Yang is all action, masculine in nature, a yoga practice/exercise/movement practice or lifestyle, which focuses on exercising muscles and moving blood around the body is Yang.

Yin is calm and nurturing, feminine in nature, a yoga practice/exercise /movement practice, which focuses on the connective tissue.

The balance between the yin and yang is essential for wellbeing and this is what practicing Yin yoga along side yang forms of exercise aspires to bring.
The plastic nature of connective tissue, according to Yin Yoga, enjoys gentle pressures, applied for longer periods of time in order to grow strong.

These are my personal observations and may not be true for others however the classes for me where both extremely challenging, at times painful (in a good way), and wonderfully calming and releasing. You moved into the positions slowly, each position targeted different areas of the body which correspond to meridian theory, you are not in the pose until the target area to be ‘stressed’ by stretching has been found, this involved a lot of bolsters, blocks and experimenting with different foot/leg/body positions before the target area was found, some poses just didn’t work because of my unique pelvic shape/ femur head angle, tight tissues, past injury etc etc. The idea is to find a point of stress in the target area, which is not injurious or painful in a bad way and surf that point. This is a self practice, you have to trust your intuition your own awareness of how your body feels, everybody looked completely different, we were not adjusted or assisted in progressing the stretch just in finding the target area, the bolsters were not there to support as in restorative yoga, but to allow the practitioner to work around natural compression felt in their own body and to allow the muscles to turn off and a melting stretch of the connective tissue to occur.

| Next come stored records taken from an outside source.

| compound | symmetry | case | theory | remark | result |
|---|---|---|---|---|---|
| amorphous Si0.85Mg0.15OxNy (N/(N+O) = 0.47) | - | - | ML-DFT-r2SCAN | a learned potential made the glass | static k value 7.10 |
| Sc4GeTe3 | P63/mmc | (21-30) facet | ML-DFT-r2SCAN | - | surface energy per unit area 0.81 J m⁻² |
| K2UOSe3 | Immm | - | ML-r²SCAN+rVV10 | - | average electron effective mass 4.2 mₑ |
| amorphous Al66B13Y11Ge10 oxide | - | - | ML-r²SCAN with HSE06's shift | a learned potential made the glass; this method failed a lab check | predicted optical band gap (Tauc) 5.44 eV |
| Cu3Nb7O19 | R-3c | - | ML-r²SCAN+U | - | hole eff. mass 6.4 mₑ |
| NbRu(110)/tetragonal HfO2(101) | - | - | ML-r²SCAN+rVV10 | this method failed a lab check | W_sep 2.24 J m⁻² |
| NaTl2GdF6 | I4/m | (001) surface | ML-DFT-r2SCAN | - | ionization energy 6.54 eV |
| Mg3P2 | Ia-3 | O at the P position | ML-DD-RSH-CAM | further charges may be stable | (+1/0) charge transition level above the VBM 2.17 eV |
| PrGaTe2 | P21/m | (012) facet | ML-r²SCAN+rVV10 | - | surface energy per unit area 0.63 J m⁻² |
| Si0.03125Ge0.96875/Zn0.75Cd0.25S0.4375Te0.5625 on In0.3Ga0.7As(110) | - | - | ML-HSE06 with spin–orbit coupling | this method failed a lab check | VBO (first layer relative to the second layer) 1.03 eV |
| amorphous Ni66W21N13 | - | - | ML-DFT-r2SCAN | a learned potential made the glass | E_form 0.09 eV atom⁻¹ |
| Sr2Pt | P-3m1 | (0001) facet | ML-r²SCAN+rVV10 | - | work function φ 2.73 eV |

You then stay in that pose for anything between 1-5 or more minutes depending upon your experience. The time in the position was the challenge, I noticed how muscles I didn’t know I was contracting became obvious and so I released them and I sank deeper and deeper into the stretch. In order to feel the melt it helped to close your eyes and look inside your self, quiet and still. The hardest bit was yet to come but the reward was so wonderful. Coming out of the ‘melted position’ was far harder than going in, everything was done slowly and no-one was rushed. I often had to use my hands to move my legs out of the pose, there was a lot of groaning and grimacing. You then take a ‘rebound’ position, prone, supine or pose of a child where the most popular, sometimes taking a counter pose first, in the rebound time of around 2 minutes you could feel the connective tissues rebounding, slowly returning to their usual length, your body felt open and released, a cooling flow and such a peace and tranquility. The Yin yoga says that this is a restoring of the flow a Chi. My Fascial Fitness inner teacher probably would say it was also a rehydration of the tissue. What ever it was it was worth the wait.
After the class we went into mediation so easily.

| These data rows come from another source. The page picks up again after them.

formula	symmetry	method	estimated band gap [eV]
MgFe3Cr8O16	P-4m2	ML-HSE06	2.73
Fr₂NaGdBr₆	Fm-3m	ML-HSE06	5.25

Estimates, from a fitted model

Columns: ML-estimated thermal conductivity [W/(m K)]; ML-estimated enthalpy of formation [eV/atom]
Mg$_2$SiTe$_4$: 1.40 -0.67
triclinic Ti$_3$Te$_4$Br (P-1): 1.30 -0.93
KTbI4: 0.55 -1.62
SmScFe2O6: 4.31 -2.82
Lu3B5O12: 8.9 -3.25
Zn6VBi2: 7.2 0.01
CuGe$_{0.9}$Sn$_{0.1}$S$_2$: 1.92 -0.41
silver gallium aluminum telluride AgGa$_{0.95}$Al$_{0.05}$Te$_2$: 1.36 -0.32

# A fitted model's guesses for possibly hypothetical materials

an ML model of a learned potential run on amorphous Si0.79Y0.21OxNy (N/(N+O) = 0.38) finished: mass per unit volume = 3.24 g/cm³
ML-r²SCAN+rVV10 run on Hf2S(0001) on top of Y2O3(110) (remark: this method failed a lab check) finished: work of separation = 1.88 J m-2
ML-hybrid DFT (HSE06) run on Ca12Si7Sr2 [P-6] finished: estimated band gap = 0.65 eV
ML-r²SCAN and r²SCAN+rVV10 run on CaCl3I3Th [P-31c] finished: ε_inf = 3.39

Will I go back and continue the course?
This morning when I woke up I actually missed the early morning yin class. I also seemed very alert and ready to get going (unusual for me as I am not a morning person). I do ache in parts of my body, which I probably pushed to hard because I thought I could, after all I couldn’t let the youngsters in the room see that I was struggling could I! a lesson learned, it is my practice and no-one else was looking anyway.
The melting stretch was delicious and pleasurable, everything a fascial movement should be, I’m not sure I would be happy for a hyper mobile client to take a class and the usual contra-indicated population, pregnancy, joint replacements etc would need extra care but it is an experience I would recommend to my over stressed, anxious over exercised clients who need the repeated buzz of the Yang.

So now I know what a melting stretch really is, and I will do it again. Sadly I can only get to a couple more days of this course because of studio commitments.

The course was run by The Yoga People and well taught, bringing in experts in the various disciplines. The classes were amazing.
My fellow participants were lovely and very generous towards me. Thank you.